There is no difference in the data configuration when testing llama2-accessory models compared to testing other models, and you may refer to the OpenCompass document to learn how to customize it. For model configuration, some off-the-shelf examples for typical LLaMA2-Accessory models are provided here. Users are encouraged to read and modify these example configurations to meet their own requirements.

Running Evaluation#

The evaluation launching command for LLaMA2-Accessory models is also totally the same as that for other models, so you can use what you learned from the OpenCompass document without special care.

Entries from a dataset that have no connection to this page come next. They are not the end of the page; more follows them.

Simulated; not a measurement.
{"formula": "Ag2HfF7", "space_group": "C2/c", "property": "band gap and magnetic moments under pressure", "method": {"name": "r²SCAN, from cells of slightly less and more volume with the shape and atoms relaxed, at 0 K", "program": "dft", "known_error": "In our tests of r²SCAN on nine mostly stiff crystals without moments, the gap's dE/d ln V was on average 1.0 eV from the measured one and its dE/dP 7 meV per GPa, though a soft crystal's error per GPa can be many times that, and those tests say nothing of a magnet's slopes."}, "notes": ["The slopes leave out spin–orbit coupling, which can change them.", "The remaining notes are on the crystal's structure and ground state.", "r²SCAN can choose the wrong magnetic order, or give one to a crystal that really has none."], "caution": "Some of these results are doubtful; see the notes after them.", "values": {"gap_slope_with_pressure_meV_per_GPa": -7.0, "gap_slope_with_log_volume_eV": 0.44, "least_direct_gap_slope_with_log_volume_eV": -0.56, "log_moment_slope_with_log_volume": 0.06, "hydrostatic_bulk_modulus_GPa": 62.9}, "structure": {"cell": {"a": 11.885, "b": 6.285, "c": 7.378, "beta": 120.18}, "sites": [["Ag", "8f", 0.1643, -0.0049, 0.2274], ["Hf", "4e", 0, 0.5054, 0.25], ["F", "4e", 0, 0.884, 0.25], ["F", "8f", 0.0753, 0.3588, 0.054], ["F", "8f", 0.1214, 0.2628, 0.4203], ["F", "8f", 0.1837, 0.3696, 0.8267]], "relaxed_in": "r²SCAN", "starting_structure": "a calculated one from the Alexandria database"}, "ground_state": {"method": "r²SCAN", "program": "dft", "energy_above_hull_meV_per_atom": 18, "band_gap_eV": 0.34, "band_gap_with_spin_orbit_eV": 0.33, "magnetic_order": "ferromagnetic", "kind_of_order_is_decided_in_this_method": false}, "notes_on_the_results": {"notes": ["With 1% less and more volume (steps of 0.01 in ln V), and the shape and atoms relaxed, in the same magnetic order, the pressure changes by +0.66 and −0.59 GPa, which is a bulk modulus of 62.9 GPa. Each 1% of volume changes a by 0.08%, b by 0.25% and c by 0.21%, and the angles too.", "The r²SCAN gap changes by −4 meV when squeezed and by +5 meV when stretched, so dE/d ln V is 0.44 eV and dE/dP is −7.0 meV per GPa.", "The least direct gap changes by +6 meV when squeezed and by −5 meV when stretched, so its dE/d ln V is −0.56 eV and its dE/dP is 8.9 meV per GPa.", "The integral of the spin density's size, which is 0.11 μB per atom, changes by −0.06% when squeezed and by +0.07% when stretched, so d ln m/d ln V is 0.06. The net moment doesn't change.", "Its elastic constants didn't settle whether the structure is mechanically stable, and these results are for it with its symmetry kept.", "A slope of under 1 eV in the volume is within the method's error, so even its sign is unsure.", "The remaining notes are on the crystal's structure and ground state.", "The crystal's relaxation moved far from the starting structure.", "The magnetic order is undecided, since the lowest states are too close to rank with confidence.", "The gap depends on the order: in r²SCAN and on the same k-points, another state, with opposed spins and no net moment, has a gap that is 0.12 eV wider.", "Without a U, the gap in r²SCAN of a compound with moments on an open d shell can be several times too narrow."]}, "run_times": {"this_property": ["r²SCAN relaxation in a fixed cell, 9 runs (20 atoms, 180 k-points, spin-polarised): from 21 s (1 step) to 68 s (6 steps) on 16 vCPUs (AMD EPYC), summing to 6.6 min.", "r²SCAN single point with band energies, 3 runs (20 atoms, 180 k-points, spin-polarised): from 23 s to 28 s (both of those: bands at 50 k-points) on 16 vCPUs (AMD EPYC), summing to 75 s.", "Together these used 2.1 vCPU-hours."]}}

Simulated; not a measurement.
{"formula": "Ca5P3H", "space_group": "P6_3/mcm", "property": "surface energy and band edges", "of": {"face": "(1 0 -1 1)", "termination": "half a plane of CaP, with Ca at 0.40 Å beneath it as cut"}, "method": {"name": "r²SCAN on a slab", "program": "dft"}, "notes": ["The cut leaves half of one plane on each side, and a face that ends in a whole plane can have very different values.", "The cut breaks 15.0 Ca–P (2.82 to 3.03 Å) and 3.8 Ca–H (2.63 Å) bonds per nm², besides 7.5 Ca–P (3.48 Å) contacts, for the two new faces together.", "The slab is bare and stoichiometric. A learned potential (PET-OMat) chose its cut and starting positions, from which r²SCAN relaxed it."], "caution": "Some of these results are doubtful; see the notes after them.", "values": {"surface_energy_J_per_m2": null, "ionisation_energy_eV": null, "electron_affinity_eV": null}, "structure": {"cell": {"a": 8.245, "c": 6.555}, "sites": [["Ca", "4d", "1/3", "2/3", 0], ["Ca", "6g", 0.2492, 0, 0.25], ["P", "6g", 0.6094, 0, 0.25], ["H", "2b", 0, 0, 0]], "relaxed_in": "r²SCAN", "starting_structure": "a calculated one from the Materials Project", "slab": {"atoms": 108, "thickness_A": 14.5, "surface_cell": {"a": 8.24, "b": 19.39, "gamma": 90.0}}}, "ground_state": {"method": "r²SCAN", "program": "dft", "energy_above_hull_meV_per_atom": 0, "magnetic_order": "none"}, "notes_on_the_results": {"notes": ["More than 3.5 Å below the face, neighbouring atoms move 0.9 Å against each other as the slab relaxes, so it may no longer be a piece of this crystal. So its figures are unreliable, and none is given as a value.", "The remaining notes are on the crystal's structure and ground state.", "At its size, the gap in r²SCAN is typically 20 to 40% too narrow, by our tests, and can be under half the real one."], "on_the_method": {"known_error": "None applies, since it gives no value."}}, "run_times": {"this_property": ["The learned potential PET-OMat, first guess at the structure, which DFT may not use (18 atoms): 8 s on 4 vCPUs (AMD EPYC).", "The learned potential PET-OMat, screening and relaxations of candidate slabs, 3 runs (at most 128 atoms): from 84 s (1 face) to 5.9 min (13 faces) on 16 vCPUs, summing to 9.7 min.", "r²SCAN relaxation in a fixed cell, 6 runs (cell with vacuum): from 41 s (36 atoms, 12 k-points, 4 steps) to 6.4 min (108 atoms, 6 k-points, 11 steps) on 16 vCPUs, summing to 16 min.", "r²SCAN single point, 13 runs: from 13 s (36 atoms, 48 k-points) to 8.3 min (90 atoms, 42 k-points, cell with vacuum) on 16 vCPUs, summing to 27 min.", "r²SCAN single point, 3 runs: from 36 s (36 atoms, 6 k-points, cell with vacuum) to 43 s (18 atoms, 84 k-points) on 4 vCPUs (Intel Xeon), summing to 2.0 min.", "r²SCAN single point with band energies, 2 runs (cell with vacuum): 67 s (54 atoms, 20 k-points, bands at 20 k-points) and 4.7 min (180 atoms, 6 k-points, bands at 14 k-points) on 16 vCPUs (AMD EPYC).", "r²SCAN single point with band energies, 2 runs (18 atoms, bands at 1 k-point): 22 s (4×4×4 k-mesh) and 22 s (80 k-points) on 4 vCPUs (Intel Xeon).", "HSE06 single point with band energies (18 atoms, 4×4×4 k-mesh, bands at 1 k-point): 38 s on 16 vCPUs (Intel Xeon).", "HSE06 single point, 2 runs (cell with vacuum): 56 s (36 atoms, 6 k-points) and 14 min (108 atoms, 4 k-points) on 16 vCPUs (Intel Xeon).", "Together these used 20 vCPU-hours.", "These runs were for 5 cuts of its faces together."]}}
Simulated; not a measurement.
{"formula": "BaB4O7", "space_group": "Pmn2_1", "property": "effective masses", "method": {"name": "r²SCAN without spin–orbit coupling or phonons, as the bare bands' conductivity masses, averaged over each edge's carriers at 300 K", "program": "The DFT code and BoltzTraP2 26.3.1", "known_error": "We have no test on bands as narrow as its holes', whose masses depend strongly on the functional, and whose real carriers often hop as small polarons, while in our tests the electrons' masses of 12 semiconductors were 8% off HSE06's."}, "notes": ["A carrier's mass is the harmonic mean over directions.", "The distance to the next band is the least at one k-point, among the states within 0.1 eV of the edge.", "Coordinates of k are in the reciprocal axes of the conventional cell.", "The remaining notes are on the crystal's structure and ground state.", "The gap in r²SCAN is typically 20 to 30% too narrow, by our tests."], "values": {"electron_mass_mₑ": 2.0, "electron_masses_by_direction_mₑ": {"along c": 1.1, "along a": 2.4, "along b": 4.2}, "electron_density_of_states_mass_mₑ": 2.2, "effective_density_of_conduction_states_at_300_K_per_cm3": 8.2e+19, "conduction_bottom_at": "Γ", "distance_to_the_next_conduction_band_eV": 0.08, "hole_mass_mₑ": 5.1, "hole_masses_by_direction_mₑ": {"along c": 2.6, "along a": 5.7, "along b": 31}, "hole_density_of_states_mass_mₑ": 11, "effective_density_of_valence_states_at_300_K_per_cm3": 9.2e+20, "valence_top_at": "near k = (0, 0.17, 0.43)", "distance_to_the_next_valence_band_eV": 0.0}, "structure": {"cell": {"a": 10.951, "b": 4.52, "c": 4.301}, "sites": [["Ba", "2a", 0, 0.2199, 0], ["B", "4b", 0.1232, 0.6752, 0.4689], ["B", "4b", 0.2481, 0.8219, -0.0026], ["O", "2a", 0, 0.7529, 0.5701], ["O", "4b", 0.1377, 0.7347, 0.1404], ["O", "4b", 0.1482, 0.3656, 0.5344], ["O", "4b", 0.2174, 0.8766, 0.6441]], "relaxed_in": "r²SCAN", "starting_structure": "a calculated one from the Alexandria database"}, "ground_state": {"method": "r²SCAN", "program": "dft", "energy_above_hull_meV_per_atom": 0, "magnetic_order": "none"}, "run_times": {"this_property": ["r²SCAN single point with band energies, 6 runs (24 atoms, 48 k-points): from 14 s (bands at 56 k-points) to 28 s (bands at 320 k-points) on 16 vCPUs (AMD EPYC), summing to 2.2 min.", "r²SCAN single point with band energies (24 atoms, 48 k-points, bands at 1 k-point): 15 s on 4 vCPUs (AMD EPYC).", "BoltzTraP2, band interpolation and Boltzmann transport (24 atoms, 7 bands, 632 irreducible k-points): 21 s on 4 vCPUs (Intel Xeon).", "Together these used 37 vCPU-minutes."]}}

For convenience, we provide the command we use below:

#!/bin/bash

model="accessory_mixtral_8x7b"  # will use configs/models/accessory/accessory_mixtral_8x7b.py
dataset="base_small"  # will use configs/datasets/collections/base_small.py

python run.py --models ${model} --datasets ${dataset} \
--work-dir ./outputs/"${exp_name}"  --config-dir ./configs --reuse
#!/bin/bash

model="accessory_mixtral_8x7b"  # will use configs/models/accessory/accessory_mixtral_8x7b.py
dataset="base_small"  # will use configs/datasets/collections/base_small.py
exp_name="some_name_you_like"
partition="your_slurm_partition" 

python run.py --slurm -p ${partition} -q auto --models ${model} --datasets ${dataset} \
--work-dir ./outputs/"${exp_name}"  --config-dir ./configs --reuse

Note

The base_small.py data configuration consists a lot of datasets, and you may not want to test them all. Please read this file, comment the unneeded datasets, and possibly add some other datasets you want before evaluation.